6 Benefits of Slow Cooking Your Food

A visit to nearly any recipe site will likely yield numerous recipes for slow cooked meals, desserts, and even snacks. Slow cooking may seem like a relatively recent phenomenon, but it actually has its roots in Jewish culture. Because no cooking could be done on the Sabbath, food was put into a hot oven the day before. The oven was shut off, but the residual heat slowly cooked the food over time. Eventually, an inventor who grew up eating his mother’s bean stew, which was cooked in this manner, invented what is now known as the Crock Pot. Since the late 1930s, people have been using this device to cook a wide variety of different meals, and it’s estimated that as many as 83% of households have at least one.

Unfortunately, many people may not be taking advantage of this cooking technique as often as they could be. There are a lot of benefits to cooking your food in a slow cooker, many of which go far beyond the original use it was intended for.

Meals for Busy Families

In the 1970s when Rival Manufacturing purchased the patent for the Crock Pot, they quickly landed on what is probably the best benefit that the device has to offer; an easy way to cook meals for busy families. With more women and families with both spouses working than ever before, dinnertime can be a rush, particularly for families with children. By the time everyone arrives home, homework is seen to, chores are done, and sports practices have been attended, there isn’t a lot of time left in the day to eat dinner, let alone to make a hot, nourishing meal.

That’s what makes a slow cooker such a beneficial tool for busy families. At the start of the day – or even the night before if the inner chamber is refrigerated – it’s easy to put everything needed for that night’s meal into the slow cooker and turn it on. On a low setting, the appliance will slowly cook food for between 8 and 10 hours, and then keep it warm for several hours after that if desired. So a hot meal can be waiting when the family arrives home at the end of the day, rather than needing to be prepared.

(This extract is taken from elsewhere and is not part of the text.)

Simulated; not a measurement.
{"material": "amorphous As₃₅Se₃₅Te₃₀", "family": "infrared chalcogenide glasses", "design": {"base": "As", "second": "Te", "second_percent": 30, "third": "Se", "third_percent": 35, "fourth": null, "fourth_percent": 0}, "nominal_atomic_percent": {"As": 35.0, "Se": 35.0, "Te": 30.0}, "method": "One cell of this glass, which learned potentials quenched from the melt and DFT then relaxed. One cell's values scatter about the glass's. The melts were cooled under a load, which was chosen to bring six trial glasses near their measured densities. So fast a quench leaves more disorder than a real glass has, and the composition may really crystallise or unmix. VASP then calculated the cells in r²SCAN+rVV10 at one k-point, without spin. A cell counts as relaxed if no force is over 0.15 eV/Å. A learned potential proposes how the ions follow a strain or a field, and directions in which it slides are pinned. That can leave one cell's modulus a fifth too high. The moduli are Voigt's averages, an upper bound. Neighbours are counted within 0.4 Å of the sum of their covalent radii but not across four-membered rings, and their means are over the atoms. The mean bond length averages each kind of bond's median. The formation energy is from the elements' crystals and molecules, whose runs had their own cutoff and k-meshes, with no correction. The electrons' responses are plain r²SCAN's. The spectrum is of independent electrons on a finer mesh, with the empty bands raised by HSE06's shift. Tauc's line is fitted where α is 100,000 to 400,000 per cm. The index is at 1550 nm, from that spectrum alone. The index leaves out the defects' absorption, below the Tauc gap or under 0.25 eV in r²SCAN. A nearly gapless cell's index can be a fifth from the others'.", "check_against_measurements": {"summary": "Against measurements on chalcogenide films and glasses, this method's mean error, and its root-mean-square error in a change, were: density 3% low and 4% (32 cases, and 1 with no value); Young's modulus 14% low and 20% (32 cases); index 7% high and 11% (18 cases); dielectric constant κ 4% high and 24% (8 cases, and 2 with no value); Tauc gap 22% low and 29% (27 cases). Over amorphous materials of all sorts, they were 1% high and 2% for 50 bond lengths, and 1% high and 13% for 53 coordination numbers. Between like materials the Tauc gap did no better than predicting no change. There were too few cases to judge dielectric constant κ. No formation energy or thermal conductivity was compared.", "properties": {"density": {"bar": "met", "least_change_taken_as_resolved": "10%"}, "Young's modulus": {"bar": "missed, with an error in a change of 20%, against a bar of 13% and 44% for predicting no change", "least_change_taken_as_resolved": "22%"}, "refractive index": {"bar": "missed, with an error in a change of 11%, against a bar of 3.5% and 22% for predicting no change", "least_change_taken_as_resolved": "13%"}, "mean bond length": {"bar": "missed, with an error in a change of 2.7% among films, against a bar of 2% and 22% for predicting no change", "least_change_taken_as_resolved": "4%"}, "mean coordination number": {"bar": "missed, with an error in a change of 13% (15% among films), against a bar of 10% and 69% for predicting no change", "least_change_taken_as_resolved": "17%"}}, "failed": {"Tauc gap, between like materials": "an error in a change of 29%, against a bar of 9% and 24% for predicting no change"}}, "atoms_in_the_cell": {"As": 34, "Se": 34, "Te": 29}, "density_g_per_cm3": 4.949, "youngs_modulus_gpa": 17.84, "mean_coordination": 2.454, "mean_bond_length_angstrom": 2.555, "formation_energy_ev_per_atom": 0.031, "bulk_modulus_gpa": 14.333, "shear_modulus_gpa": 6.901, "failures": [], "structure_from_the_learned_potential": {"cubic_cell_side_angstrom": 14.422, "positions_angstrom": {"As": [[7.474, 13.097, 8.564], [2.746, 12.708, 4.169], [9.824, 12.801, 9.262], [13.032, 8.154, 11.273], [8.255, 3.188, 10.608], [5.375, 2.717, 12.832], [14.041, 7.42, 14.317], [5.282, 10.851, 1.988], [0.251, 12.171, 3.897], [0.968, 2.932, 3.622], [12.262, 11.409, 14.382], [0.274, 0.737, 11.695], [6.768, 9.776, 7.626], [5.477, 13.995, 2.637], [0.333, 4.095, 12.466], [12.207, 7.33, 2.517], [6.473, 9.176, 13.373], [5.089, 1.79, 3.687], [9.138, 6.58, 12.454], [4.996, 5.291, 4.35], [7.911, 6.625, 6.066], [1.577, 10.733, 0.453], [8.659, 9.439, 1.894], [14.324, 12.313, 9.558], [1.138, 5.345, 4.298], [10.383, 0.755, 8.548], [7.316, 3.915, 1.886], [2.238, 8.698, 11.021], [3.633, 1.169, 12.022], [12.724, 0.411, 5.983], [8.918, 5.175, 9.231], [9.216, 13.165, 2.296], [11.298, 1.956, 4.558], [10.993, 0.313, 1.629]], "Se": [[3.111, 6.157, 3.144], [3.112, 13.949, 2.153], [13.622, 5.589, 1.446], [0.338, 8.138, 9.62], [8.78, 4.191, 12.745], [6.89, 10.529, 9.829], [7.471, 11.841, 6.497], [10.187, 6.449, 3.296], [7.286, 2.719, 3.969], [6.931, 9.951, 3.507], [7.807, 6.981, 10.494], [3.925, 7.674, 9.555], [4.163, 4.027, 0.006], [7.821, 10.904, 0.167], [7.44, 7.093, 14.14], [2.445, 6.877, 12.612], [0.809, 2.776, 10.489], [0.861, 8.685, 1.528], [11.739, 13.708, 13.939], [11.708, 8.099, 0.234], [13.839, 14.419, 3.838], [9.379, 1.667, 0.535], [13.109, 3.605, 4.053], [8.824, 8.411, 7.357], [8.157, 0.986, 7.653], [1.479, 1.597, 5.582], [6.604, 6.072, 2.731], [10.212, 3.268, 6.158], [7.184, 4.89, 7.663], [0.109, 12.393, 1.457], [3.346, 10.428, 3.463], [4.652, 8.999, 0.53], [10.469, 2.157, 10.523], [12.944, 14.152, 10.355]], "Te": [[11.013, 12.843, 6.044], [11.551, 9.927, 9.956], [4.973, 6.763, 11.769], [5.107, 0.554, 5.968], [12.235, 8.743, 6.657], [1.964, 13.914, 9.191], [13.752, 11.883, 7.074], [8.892, 14.257, 4.683], [3.9, 11.882, 9.488], [1.627, 5.213, 6.848], [3.647, 10.97, 6.892], [0.108, 8.66, 5.189], [13.159, 2.203, 13.408], [6.412, 0.038, 0.183], [10.225, 10.497, 12.38], [0.041, 11.031, 12.728], [5.394, 7.439, 5.858], [10.622, 11.014, 2.775], [4.345, 13.306, 13.163], [11.485, 5.866, 6.427], [11.958, 5.717, 10.894], [2.349, 8.409, 6.837], [9.102, 12.992, 11.756], [5.158, 1.065, 9.875], [1.754, 2.959, 14.395], [9.958, 4.121, 1.797], [13.093, 4.975, 8.469], [3.393, 2.817, 6.774], [4.96, 3.836, 10.413]]}}, "structure_relaxed_by_dft": {"cubic_cell_side_angstrom": 14.418, "positions_angstrom": {"As": [[7.334, 12.674, 8.124], [2.477, 12.51, 4.019], [9.473, 13.254, 9.333], [13.014, 8.055, 11.149], [8.782, 3.416, 10.736], [5.62, 2.567, 12.96], [13.888, 7.458, 14.336], [5.253, 10.806, 1.898], [14.404, 12.165, 3.656], [1.109, 2.858, 4.376], [11.613, 11.242, 14.076], [0.248, 0.362, 11.788], [6.935, 9.474, 7.206], [5.209, 13.894, 2.691], [0.107, 3.687, 12.709], [12.269, 7.546, 2.616], [6.571, 9.449, 13.144], [4.939, 1.806, 3.546], [9.43, 6.955, 12.361], [4.89, 5.104, 4.095], [7.771, 6.153, 5.953], [1.184, 10.917, 0.258], [8.648, 9.381, 1.769], [14.304, 12.056, 9.602], [1.023, 5.339, 4.712], [10.666, 0.925, 8.562], [7.337, 3.891, 1.626], [2.116, 8.541, 11.837], [3.954, 1.165, 11.773], [12.687, 0.491, 5.879], [9.166, 5.263, 9.072], [8.974, 13.205, 2.493], [11.081, 1.75, 4.447], [10.874, 0.105, 1.524]], "Se": [[2.832, 6.142, 3.337], [2.9, 13.765, 2.026], [13.64, 5.72, 1.606], [0.642, 8.338, 9.899], [9.51, 4.529, 12.752], [7.208, 10.587, 9.369], [7.854, 11.438, 6.099], [10.187, 6.763, 3.421], [7.227, 2.577, 3.64], [6.69, 9.429, 3.238], [8.181, 7.059, 10.341], [4.254, 8.048, 10.854], [4.205, 3.774, 0.097], [7.877, 11.01, 0.14], [7.478, 7.297, 13.829], [1.88, 6.283, 12.824], [0.568, 2.473, 10.644], [0.844, 8.81, 1.409], [10.847, 13.552, 13.707], [11.591, 8.158, 0.36], [13.881, 0.079, 3.767], [9.614, 1.876, 0.464], [13.173, 3.336, 3.994], [8.882, 8.106, 6.839], [8.821, 2.024, 7.504], [1.201, 1.966, 6.649], [6.361, 5.988, 2.41], [10.258, 3.338, 6.137], [7.033, 5.033, 7.966], [14.12, 12.548, 1.29], [3.321, 10.285, 3.343], [4.582, 9.271, 0.104], [10.96, 2.337, 10.49], [12.865, 13.827, 10.453]], "Te": [[11.196, 12.777, 6.161], [11.602, 9.855, 9.82], [4.47, 6.072, 12.761], [5.037, 0.749, 5.929], [12.736, 9.07, 6.493], [1.953, 13.747, 9.457], [13.97, 11.962, 7.012], [8.961, 14.282, 4.933], [3.918, 11.776, 9.699], [1.64, 5.638, 7.336], [3.897, 11.233, 7.021], [0.723, 8.937, 5.085], [13.228, 1.648, 13.82], [6.267, 14.386, 0.295], [10.02, 10.487, 12.041], [13.907, 10.861, 12.686], [5.299, 7.057, 5.796], [10.316, 11.03, 2.999], [4.312, 13.323, 13.079], [11.837, 6.401, 5.754], [12.476, 5.584, 10.373], [2.548, 8.775, 7.13], [7.875, 14.057, 11.25], [5.828, 1.051, 9.866], [1.607, 2.449, 0.04], [9.984, 4.111, 1.901], [13.355, 4.903, 7.803], [3.558, 2.757, 7.133], [5.246, 4.135, 10.817]]}}, "run_times": ["melt and quench on a learned NEP in LAMMPS, and an anneal on PET-MAD-S 1.6, 6 runs (97 to 103 atoms): 970 to 1,230 s each on 4 vCPUs (AMD EPYC).", "r²SCAN+rVV10 relaxation in VASP, 6 runs (97 to 103 atoms): 638 to 3,373 s each on 16 vCPUs (AMD EPYC, Intel Xeon).", "r²SCAN response to a field in VASP (97 atoms): 1,353 s on 16 vCPUs (Intel Xeon).", "r²SCAN+rVV10 force constants in VASP (97 atoms): 674 s on 16 vCPUs (AMD EPYC).", "r²SCAN+rVV10 elastic constants in VASP, 6 runs (97 to 103 atoms): 923 to 2,077 s each on 16 vCPUs (AMD EPYC).", "HSE06 levels in VASP, 4 runs (97 to 103 atoms): 212 to 247 s each on 16 vCPUs (AMD EPYC).", "r²SCAN optical spectrum in VASP, 4 runs (97 to 103 atoms): 332 to 824 s each on 16 vCPUs (AMD EPYC, Intel Xeon).", "r²SCAN response to a field in VASP, with no result, 3 runs: 113 to 13,853 s each on 16 vCPUs (AMD EPYC, Intel Xeon)."]}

This frees up valuable time for family members who usually do the cooking or prep work in the evening, which can lead to less stress, as well as to more quality time spent together as a family.

Meals for New Moms

New moms have a lot to contend with. Little sleep, the constant holding, feeding, and rocking, not to mention the potential chasing after of older children and any housework that needs to be done each day. And if the baby doesn’t handle evenings well, needing to be held between the hours of five and seven when dinner is usually prepared, it can make dinnertime a difficult proposition for the whole family.

That’s what makes a slow cooker so advantageous. Slow cookers can cook food over the course of 10 hours, but they can also be set to a higher temperature, allowing them to cook food over just a few hours as well. So a new mom who finds some time on her hands in the middle of the afternoon while the baby is napping can take just a few minutes to throw together a slow cooker meal that will be ready during the witching hour when it’s a lot harder for her to break away.

One Pot Meals Mean Fewer Dishes

Slow cookers not only take some of the stress out of preparing a meal; they can also take some of the stress out of the meal’s clean up as well. Many slow cooker recipes are one pot or one dish meals, meaning that the main dish and the sides are usually cooked together. Soups, stews, chicken and squash, lasagna, chili, and countless other meals that can be made in the slow cooker don’t require a second pot or pan to cook. This makes clean up much faster and simpler at the end of the day. And for those that truly hate cleaning up at the end of a meal, there are even liners made of aluminum foil that can be placed inside the slow cooker, sitting between the ceramic chamber and the food. Once the meal is done, just pull the liner out and there’s no clean up from the meal at all.

Less Stress on Holidays

It seems like the more time that goes by, the bigger and more involved most holiday dinners seem to become. This in turn leads to more dishes needing to be prepared, along with more chaos as the cook tries to

coordinate the entire effort at once

Slow cookers can help to ease some of this holiday meal planning stress. While not every traditional holiday dish can be created in a slow cooker, many things like an Easter lamb or a pot of Christmas meatballs can be placed in the slow cooker at the start of the day, before the rest of the meal needs to get going. This frees up valuable oven or stove top space for other dishes, and takes one thing off the plate of the holiday chef who only has to remember the slow cooker dish before serving. Very few slow cooker recipes require much interference once they begin cooking and the initial prep work is done, so it’s easy to get at least one component of the holiday meal out of the way early on, then relax because that step is done.

Don’t Forget the Flavor

Of course one of the best reasons to begin slow cooking is the food itself. Tough cuts of meat become tender when cooked for long periods of time. Stews and soups take on extra flavor over the course of the day. Dried beans and grains require no soaking before being placed in the slow cooker with liquid. All of this adds up to tender, flavorful meals that are less stressful and time consuming than most traditional recipes and cooking methods. So stop hesitating to use that slow cooker and instead start adding it to the weekly menu rotation to begin reaping the many benefits of slow cooking food today.